The grey fleet consists of vehicles that do not belong to and are not leased by the company, but they are used for business travel. It consists of:
- Vehicles privately owned by staff
- Vehicles on novated leases (where the company leases it on your behalf and pays for it on pre-tax salary deductions)
- Vehicles privately rented or borrowed.
Drive in any city or large town anytime between 9am and 5pm and you’ll see many cars with no sign writing that are driven by people doing some kind of business. Some of these will be company cars, but many will be grey fleet cars.
Many companies allow a staff member to take an allowance for a car rather than use a company car. However, if the vehicles are being used for work purposes, they still fall under the Health and Safety at Work Act 2015 guidelines that a vehicle is a place of work, therefore the PCBU (person conducting a business or undertaking) has a responsibility for the vehicle. They must ensure that drivers of grey fleet vehicles are qualified to drive them and that the vehicles themselves are roadworthy and legally allowed to be on the road.
There’s a grey area with grey fleet vehicles, too. Let’s say that your employee drives to the airport in their own car to take a flight for business, or they go to a one-day seminar and take their car, they are no longer commuting to and from work, and it could be argued they are using the vehicle for work. Don’t get caught out in these scenarios.
Disadvantages of operating grey fleet vehicles
- Vehicle fleet management becomes more difficult with the grey fleet unless a particular vehicle is used very frequently, because it could be impractical for a company to keep a track of the vehicle.
- The employees might fall outside of the insurance policy that the company holds for driving while at work; the driver’s own insurance policy might not include driving for work, only to and from work.
- The company many need to offer employees in the grey fleet the same benefits and features as an employee with a company vehicle.
- It’s hard for the business to know whether servicing and tyre maintenance has been completed.
- The vehicle’s suitability for the job it’s being used for is also an issue.
- The average age of a car in New Zealand is around 14 years, which means many won’t have electronic stability control, ABS and other safety features.
- Do grey fleet vehicles that are older and perhaps untidy convey the best image for your company?
Employers’ obligations for the grey fleet
Employers must ensure that any vehicle used for work purposes is:
- Insured to be used for work purposes
- Has a current WoF/registration
- Is not loaded in excess of its capabilities (e.g. not towing a trailer that’s too heavy for its rating)
It’s advisable to manage grey fleet vehicles within a fleet management system.
Employers have the same responsibilities to grey fleet drivers as their drivers in company vehicles.
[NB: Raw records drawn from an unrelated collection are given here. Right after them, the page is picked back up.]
(001) B19 MoRh surface, film 14.3 angstroms in thickness by r2SCAN → density of states within about 0.2 eV of the Fermi level 0.838 states/eV per atom
Li7TaO6 (R3), Se substituting for O (6-fold site), 1 in 24 by HSE12+SOC → computed widest gap near the Fermi level 5.076 eV, computed gap between filled and empty levels 5.076 eV
MgPd7Sb2As2 (C2/m), (100) surface, 8.1 Å film by PBEsol → surface energy 1.0 J/m²
tantalum pentoxide (#59), Pt substituting for Ta, 12.5% Pt substitution by PBEsol (remark: doubtful) → net spin moment of the cell 0.375 μB, largest spin moment on one atom 0.106 μB
Ti3Sb (I4/mcm) by PBEsol → density of states within about 0.4 eV of the Fermi level 1.041 states/eV per atom
Ba3Al2Ge4 (C2/m), (010) surface, 8.7 Å film by HSE06 (remark: doubtful) → electron affinity 2.9 eV
BaLaMnNbO6 (P1) by AM05 (remark: not the ground state) → largest spin moment on one atom 4.362 μB
(11-20) NiSiP2 surface (#156), film 8.6 angstroms in thickness by PBEsol → work function 5.1 eV
LiCu3MnSe4 (P-43m), neutral Li vacancy, 36-atom cell by r2SCAN → mean outward shift of the defect site's first shell of neighbours -0.043 Å, largest shift of a host atom 0.054 Å
ZrTi3C2S2 (#156), neutral S vacancy (next to 6 Ti), supercell size: 32 atoms, reference: pure elements by SCAN+rVV10 (remark: doubtful: it includes the strain energy of another functional's geometry) → formation energy 4.2 eV
rock-salt InSe (Fm-3m), (001) surface, 17.4 Å film by HSE12s (remark: doubtful: it includes the strain energy of another functional's geometry) → surface energy 0.2 J/m²
Au4AgZn2Al (#166), neutral antisite Al on the Ag sublattice, supercell size: 32 atoms, reference: pure elements by r2SCAN → formation energy -0.4 eV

They must ensure that employees driving vehicles for work:
- are capable of driving at the time, e.g. not fatigued, not suffering some physical impairment or illness that prevents them from driving
- are complying with the company’s drug/alcohol policy (zero tolerance is usually best)
- have the right licence class for the vehicle they’re driving and are complying with any restrictions, e.g. wearing glasses – you can check licence validity using Driver Check or TORO from NZTA.
- are complying with work-time hours and filling in their logbooks correctly
- have the right safety gear (e.g. high-visibility gear if they are driving to a work site
- have enough time to complete their journey
- have the right training to operate the vehicle (this includes training in the road rules and advanced driving in order to reduce accident risk).
An employer might also want to know whether an employee has a history of drink-driving or accidents.
How big is the grey fleet?
New Zealand doesn’t have accurate figures about how many vehicles are in the grey fleet, but it’s estimated to be around 40% of all vehicles in the UK.
If you are running vehicles in a grey fleet, it’s important that you talk to your insurance company, and that you put your drivers through training, e.g. the Fleet Driver Training Plan.
Note: this article does not constitute legal advice. You should definitely talk to your lawyer and/or health and safety consultant establish a course of action.